I'm almost caught up with submissions from last week so I've had a little more time than usual to think. Some might say that could be dangerous. :-)
Did you know that the students in the Geometry class designed the problem and chose the title. I know that the tiles on the floor have to "tessellate" so I thought their title was very clever.
But ever since I finished finding the cost of the tiles, I've been digging deeper. What else is there in this problem? Here's what I've come up with so far:
1. Once the floor is completely tiled, will it be a regular tessellation, or a semi-regular tessellation. or something else?
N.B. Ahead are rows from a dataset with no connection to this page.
Boltzmann equation in r²SCAN, with Mg's mass set to 65.4 predicts that Mg₂SeS (P-4m2) (temperature: 300, grain: 20, mass of: Mg, mass: 65.4) has a coherence fraction κ_C/(κ_P + κ_C) at 300 K from r2SCAN BTE calculations with one element's mass modified of 0.48 %, a four-phonon contribution to the total scattering rate of heat-carrying phonons at 300 K with one element's mass modified (BTE, r2SCAN) of 10.6 %, a phonon MFP at 50% κ_L accumulation at 300 K from the r2SCAN BTE with the atomic mass of one element modified of 91.7 nm, a lattice thermal conductivity along the a axis at 300 K from the Boltzmann transport equation in r2SCAN with the atomic mass of one element changed of 16.42 W/m·K, a κ_l,b (300 K, BTE, r2SCAN, mass substitution on one element) of 16.42 W/m·K and a r²SCAN Boltzmann transport lattice thermal conductivity κ_lat along c at 300 K with an artificial mass for one element of 13.69 W/m·K.

Boltzmann equation in r²SCAN, with Y's mass set to 45 gives InY₃S₆ (R3) (temperature: 300, mass of: Y, mass: 45.0) a coherence fraction κ_C/(κ_P + κ_C) at 300 K from r2SCAN BTE calculations with one element's mass modified of 11.03 %, a four-phonon contribution to the total scattering rate of heat-carrying phonons at 300 K with one element's mass modified (BTE, r2SCAN) of 6.0 %, a phonon MFP at 50% κ_L accumulation at 300 K from the r2SCAN BTE with the atomic mass of one element modified of 40.9 nm, a lattice thermal conductivity along the a axis at 300 K from the Boltzmann transport equation in r2SCAN with the atomic mass of one element changed of 2.55 W/m·K, a κ_l,b (300 K, BTE, r2SCAN, mass substitution on one element) of 2.55 W/m·K and a r²SCAN Boltzmann transport lattice thermal conductivity κ_lat along c at 300 K with an artificial mass for one element of 2.84 W/m·K.

Boltzmann equation in r²SCAN, with P's mass set to 72.6 gives Ge₃P₄ (P-43m) (temperature: 300, mass of: P, mass: 72.6) a coherence fraction κ_C/(κ_P + κ_C) at 300 K from r2SCAN BTE calculations with one element's mass modified of 0.64 %, a four-phonon contribution to the total scattering rate of heat-carrying phonons at 300 K with one element's mass modified (BTE, r2SCAN) of 5.2 %, a phonon MFP at 50% κ_L accumulation at 300 K from the r2SCAN BTE with the atomic mass of one element modified of 88.8 nm, a lattice thermal conductivity along the a axis at 300 K from the Boltzmann transport equation in r2SCAN with the atomic mass of one element changed of 16.93 W/m·K, a κ_l,b (300 K, BTE, r2SCAN, mass substitution on one element) of 16.93 W/m·K and a r²SCAN Boltzmann transport lattice thermal conductivity κ_lat along c at 300 K with an artificial mass for one element of 16.93 W/m·K.

Boltzmann equation in r²SCAN, with Cu's mass set to 107.9 predicts that GaCuSeS (I2₁2₁2₁) (temperature: 300, mass of: Cu, mass: 107.9) has a coherence fraction κ_C/(κ_P + κ_C) at 300 K from r2SCAN BTE calculations with one element's mass modified of 2.16 %, a four-phonon contribution to the total scattering rate of heat-carrying phonons at 300 K with one element's mass modified (BTE, r2SCAN) of 11.5 %, a phonon MFP at 50% κ_L accumulation at 300 K from the r2SCAN BTE with the atomic mass of one element modified of 157.1 nm, a lattice thermal conductivity along the a axis at 300 K from the Boltzmann transport equation in r2SCAN with the atomic mass of one element changed of 4.51 W/m·K, a κ_l,b (300 K, BTE, r2SCAN, mass substitution on one element) of 4.64 W/m·K and a r²SCAN Boltzmann transport lattice thermal conductivity κ_lat along c at 300 K with an artificial mass for one element of 4.72 W/m·K.

Boltzmann equation in r²SCAN, with Ga's mass set to 54.9 predicts that wolframite-type TaGaO₄ (temperature: 300, mass of: Ga, mass: 54.9) has a coherence fraction κ_C/(κ_P + κ_C) at 300 K from r2SCAN BTE calculations with one element's mass modified of 4.75 %, a four-phonon contribution to the total scattering rate of heat-carrying phonons at 300 K with one element's mass modified (BTE, r2SCAN) of 3.5 %, a phonon MFP at 50% κ_L accumulation at 300 K from the r2SCAN BTE with the atomic mass of one element modified of 39.4 nm, a lattice thermal conductivity along the a axis at 300 K from the Boltzmann transport equation in r2SCAN with the atomic mass of one element changed of 10.02 W/m·K, a κ_l,b (300 K, BTE, r2SCAN, mass substitution on one element) of 6.83 W/m·K and a r²SCAN Boltzmann transport lattice thermal conductivity κ_lat along c at 300 K with an artificial mass for one element of 11.59 W/m·K.

Boltzmann equation in r²SCAN, with Hg's mass set to 24.3 gives HgMgSi₂P₄ (I-4) (temperature: 300, mass of: Hg, mass: 24.3) a coherence fraction κ_C/(κ_P + κ_C) at 300 K from r2SCAN BTE calculations with one element's mass modified of 1.02 %, a four-phonon contribution to the total scattering rate of heat-carrying phonons at 300 K with one element's mass modified (BTE, r2SCAN) of 12.5 %, a phonon MFP at 50% κ_L accumulation at 300 K from the r2SCAN BTE with the atomic mass of one element modified of 186.3 nm, a lattice thermal conductivity along the a axis at 300 K from the Boltzmann transport equation in r2SCAN with the atomic mass of one element changed of 16.27 W/m·K, a κ_l,b (300 K, BTE, r2SCAN, mass substitution on one element) of 16.27 W/m·K and a r²SCAN Boltzmann transport lattice thermal conductivity κ_lat along c at 300 K with an artificial mass for one element of 17.01 W/m·K.

Boltzmann equation in r²SCAN, with Ca's mass set to 24.3 predicts that CaGa10O16 (R3m) (temperature: 300, mass of: Ca, mass: 24.3) has a coherence fraction κ_C/(κ_P + κ_C) at 300 K from r2SCAN BTE calculations with one element's mass modified of 17.07 %, a four-phonon contribution to the total scattering rate of heat-carrying phonons at 300 K with one element's mass modified (BTE, r2SCAN) of 7.5 %, a phonon MFP at 50% κ_L accumulation at 300 K from the r2SCAN BTE with the atomic mass of one element modified of 35.0 nm, a lattice thermal conductivity along the a axis at 300 K from the Boltzmann transport equation in r2SCAN with the atomic mass of one element changed of 4.14 W/m·K, a κ_l,b (300 K, BTE, r2SCAN, mass substitution on one element) of 4.14 W/m·K and a r²SCAN Boltzmann transport lattice thermal conductivity κ_lat along c at 300 K with an artificial mass for one element of 5.78 W/m·K.

Boltzmann equation in r²SCAN+rVV10, with Hg's mass set to 63.5 gives HgMgTe₂ (I-42d) (temperature: 300, mass of: Hg, mass: 63.5) a coherence fraction κ_C/(κ_P + κ_C) at 300 K from r2SCAN BTE calculations with one element's mass modified of 6.78 %, a four-phonon contribution to the total scattering rate of heat-carrying phonons at 300 K with one element's mass modified (BTE, r2SCAN) of 37.9 %, a phonon MFP at 50% κ_L accumulation at 300 K from the r2SCAN BTE with the atomic mass of one element modified of 42.4 nm, a lattice thermal conductivity along the a axis at 300 K from the Boltzmann transport equation in r2SCAN with the atomic mass of one element changed of 1.39 W/m·K, a κ_l,b (300 K, BTE, r2SCAN, mass substitution on one element) of 1.39 W/m·K and a r²SCAN Boltzmann transport lattice thermal conductivity κ_lat along c at 300 K with an artificial mass for one element of 1.39 W/m·K.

2. The tiling pattern fits "exactly" on the given floor. Is there a smaller, but similar, shape that would also fit the pattern exactly?
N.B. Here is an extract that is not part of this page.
First-principles data

PET-OMat-S (machine-learned potential) predicts that an orthorhombic Ag3Sn(100) slab (9.8 Å thick film) has a surface energy of 0.53 J/m2. HSE06 predicts that neutral antisite Ag on the Tc sublattice in AgTcO4 (silver technetium oxide) in I41/a, #88 (24 atoms per supercell) has a calculated widest gap near the Fermi level of 0.363 eV and a calculated gap between filled and empty levels of 0.000 eV. PBEsol gives a (101)-oriented surface of HfWO4 (hafnium tungsten oxide) in P4/mmm, #123 (11.5 Å thick film) a surface energy of 1.04 J/m2. PBEsol predicts that a hexagonal close-packed Os(10-11) slab (12.5 Å thick film) has a work function of 5.37 eV. Experiment gives Os (hcp, P63/mmc) a work function of 5.93 eV. PET-OMAD-S (machine-learned potential) predicts that cubic antiperovskite Sr3NBi has a volume of 27.6 Å³/atom. PBE predicts that a (100)-oriented surface of WVO4 (tungsten vanadium oxide) in Cmmm, #65 (6.6 Å thick film) has a surface energy of 0.70 J/m2. PBEsol gives neutral antisite C on the Al sublattice in V2AlC MAX phase (32 atoms per supercell) a density of states within about 0.4 eV of the Fermi level of 0.582 states/eV per atom. PET-OMat-S (machine-learned potential) gives a Ta2GeTe(010) slab in Imm2, #44 (7.2 Å thick film) a surface energy of 1.47 J/m2. PBE+D3(BJ) predicts that a freestanding sheet of rhombohedral MoS2 (number of layers: 2) (remark: doubtful) has an ionization energy of 5.41 eV. Experiment gives MoS2 (2H monolayer, P63/mmc) an ionisation energy of 6.02 eV (monolayer, UPS). r2SCAN gives the (010) surface of ZrSn2 in Fddd (9.7 Å film) a calculated band gap of 0.00 eV. PBEsol gives a Ca4SiGe(101) slab in P4/mmm, #123 (12.3 Å thick film) an electron affinity of 2.23 eV. SCC-DFTB (tight binding) predicts that an Ag(10-11) slab in R-3m, #166 (12.3 Å thick film) has a surface energy of 1.11 J/m2. In experiments on Ag (Fm-3m), the mean surface energy is 1.14 J/m² (crystal-vapour). PBE gives a neutral vacant Mg site in MgZn4O5 (magnesium zinc oxide) in R-3m, #166 (40 atoms per supercell) a largest spin moment on one atom of 0.125 μB. HSE06@PBE predicts that HfSnO4 (hafnium tin oxide) in Cmmm, #65 has a calculated band gap of 4.37 eV. PET-OMat-S (machine-learned potential) gives La2Zn6PbSi3 (lanthanum zinc lead silicide) in P-6m2, #187 a highest zone-centre vibration of the computed cell of 299.5 cm⁻¹. PBEsol gives a neutral vacant Ge site (site 2 of 2) in MgZnGe2Sb4 in I-4, #82 (32-atom simulation cell, with respect to the elemental phases) (remark: doubtful) a formation energy of 1.15 eV. r2SCAN predicts that Al3InP4 in P-43m has a density of 3.064 g/cm³, a mean distance to the nearest neighbour of 2.398 Å, a lattice constant a of 5.574 Å, a mean distance from Al to its 4 nearest neighbours of 2.380 Å and a mean distance from In to its 4 nearest neighbours of 2.521 Å. PBEsol predicts that Y2Sc3N5 (yttrium scandium nitride) in C2/m, #12 has a lattice constant a of 10.86 Å, a lattice constant b of 3.282 Å, a lattice constant c of 8.048 Å, a density of 5.096 g/cm³, a mean distance to the nearest neighbour of 2.247 Å and a β of the conventional cell of 119.6 °. PBEsol predicts that an α-WP2(100) slab (11.1 Å thick film) has a surface energy of 1.80 J/m2. r2SCAN+D4 gives In2Ga6Te2SbSe5 in Cm, #8 (dopants on mutually distant sites) a calculated widest gap near the Fermi level of 0.242 eV and a calculated gap between filled and empty levels of 0.000 eV. MACE-MPA-0 (machine-learned potential) gives the (010) surface of CoNiGeSi in P21/m (6.5 Å film) a surface energy of 1.70 J/m2. PET-OMat-S (machine-learned potential) predicts that neutral H at an interstitial site in rocksalt ZrN in Fm-3m, #225 (32-atom supercell, N-rich conditions) has a formation energy of 1.35 eV. PBEsol predicts that a (11-20)-oriented surface of MgCdTe2 (magnesium cadmium telluride) in P3m1, #156 (6.9 Å thick film) has a calculated smallest direct gap of 2.194 eV. PBE gives HfGeZrTiO8 in P2, #3 a density of 5.587 g/cm³, a mean distance to the nearest neighbour of 1.946 Å, a lattice constant a of 5.477 Å, a lattice constant b of 5.494 Å, a lattice constant c of 5.790 Å and a β of the conventional cell of 117.9 °. MS2 predicts that VTaTe4 (vanadium tantalum telluride) in P2/m, #10 has a net magnetic moment of 0.27 μB/atom. PBE gives a substitutional Ti impurity at the Sc site in ScBiFe2O6 (scandium bismuth iron oxide) in R3, #146 (1/4 substitution) (remark: not the ground state) a density of states within about 0.4 eV of the Fermi level of 0.299 states/eV per atom, a spin polarisation near the Fermi level of -46.10 %, a net spin moment of the cell of 39 μB and a largest spin moment on one atom of 3.657 μB. WC predicts that a neutral vacant Ta site (site 2 of 2) in KLiTa2O6 (potassium lithium tantalum oxide) in C2, #5 (30-atom simulation cell, with respect to the elemental phases) (remark: doubtful: it includes the strain energy of another functional's geometry) has a formation energy of 15.86 eV. LDA gives a substitutional W impurity at the Mo site in TiMoSi4 (titanium molybdenum silicide) in F222, #22 (1/6 substitution) (remark: doubtful: it includes the strain energy of another functional's geometry) a substitution energy of 0.45 eV. PBEsol gives Ga3AlP3Sb in Pmm2 a hole mass (harmonic mean over directions) of 0.294 m_e, a shear modulus (Hill average) of 44.40 GPa, a Young's modulus (Hill average) of 111.3 GPa and a highest zone-centre vibration of the computed cell of 419.8 cm⁻¹. r2SCAN+D3(BJ)-ATM predicts that a neutral vacant Ge site in MgGa2GeN4 in I-4, #82 (40 atoms per supercell) has a calculated widest gap near the Fermi level of 0.924 eV and a calculated gap between filled and empty levels of 0.791 eV. r2SCAN predicts that GeC2O6 in C222, #21 has a mean electron effective mass of 0.69 m_e. PBE predicts that a substitutional Au impurity at the Cd site in a sheet of CdBr2 (cadmium bromide) (1/12 substitution) has a net spin moment of the cell of 1 μB and a largest spin moment on one atom of 0.373 μB.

3. How many different floors could you design that would accommodate this exact pattern? Make them similar, make them different, just have fun with it!
If you want to create a similar problem for Elementary students, using the given tiling pattern... why not try one of these:
1. Make a chart that has # Green tiles (8") #Red tiles (4") # Green tiles (4") Total area 1 2 2 128 2 4 4 256 3 6 6
Let them look for patterns. Can they take it all the way to an algebraic representation? If they can state that there are twice as many red tiles as green tiles they are starting to make the connections that are needed. x 2x 2x 128x
I hope I got that right.
2. After making the chart, look at which of the rows will make rectangles. Wait, they'll all make rectangles, so that's not exactly what I mean to say. I want to know which rows will make rectangles, keeping the original tile pattern. Can you prove to me that we can continue to build rectangles as we add one more and one more tile pattern? Here's where we could use some square tiles in two sizes.
By the way, I don't know all the answers to these questions. I'm not sure that any of them make sense. But I'd love to have a discussion about some of them.